California’s new carbon emissions disclosure law has reached the desk of California Governor Gavin Newsom. When signed, it will make Bill 253 the first mandatory emissions reporting law in the country.
On its own, California is the world’s fifth largest economy. It also emits 370 million metric tons of carbon dioxide equivalent per year, according to the California Air Resources Board.
Despite being state legislation rather than federal, the law will have a potentially wider-reaching impact. About 5,000 companies will have to disclose their emissions. Many of these comapnies operate globally, according to a report in the New York Times. One of them is Chevron, which has its headquarters in the state and produces base oil, additives and lubricants around the world.

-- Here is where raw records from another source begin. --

Si -1.584 -11.797 -7.296
Si 1.589 -11.848 -7.311
Si -6.01 -9.08 -7.343
Si 2.881 -9.075 -7.316
Si 6.046 -9.063 -7.296
Si -2.84 -8.985 -7.277
Si 1.553 -6.339 -7.3
O -0.003 -12.051 -7.107
O 4.459 -9.295 -7.125
O -4.413 -9.277 -7.049
O 0.051 -6.743 -6.813
N -2.385 -7.511 -6.556
N -2.448 -13.057 -6.516
N 2.446 -13.099 -6.521
N -6.833 -10.364 -6.518
N -1.972 -10.301 -6.533
N 2.013 -10.35 -6.55
N 2.509 -7.593 -6.542
N 6.769 -10.335 -6.43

California’s emissions disclosure law will require U.S. companies with revenue of more than U.S. $1 billion that do business in the state to disclose emissions from all scopes – Scope 1 direct emissions, Scope 2 electricity purchase and use, and Scope 3 indirect emissions from supply chains, travel, employee commuting, procurement, waste and water usage. Disclosure will be carried out using the Greenhouse Gas Protocol standards and will be assured by a third party.
“In announcing he will sign SB 253, Governor Newsom is reaffirming California’s global climate leadership. These carbon disclosures are a simple but intensely powerful driver of decarbonization. When business leaders, investors, consumers, and analysts have full visibility into large corporations’ carbon emissions, they have the tools and incentives to turbocharge their decarbonization efforts,” said Senator Scott Wiener, who introduced the bill.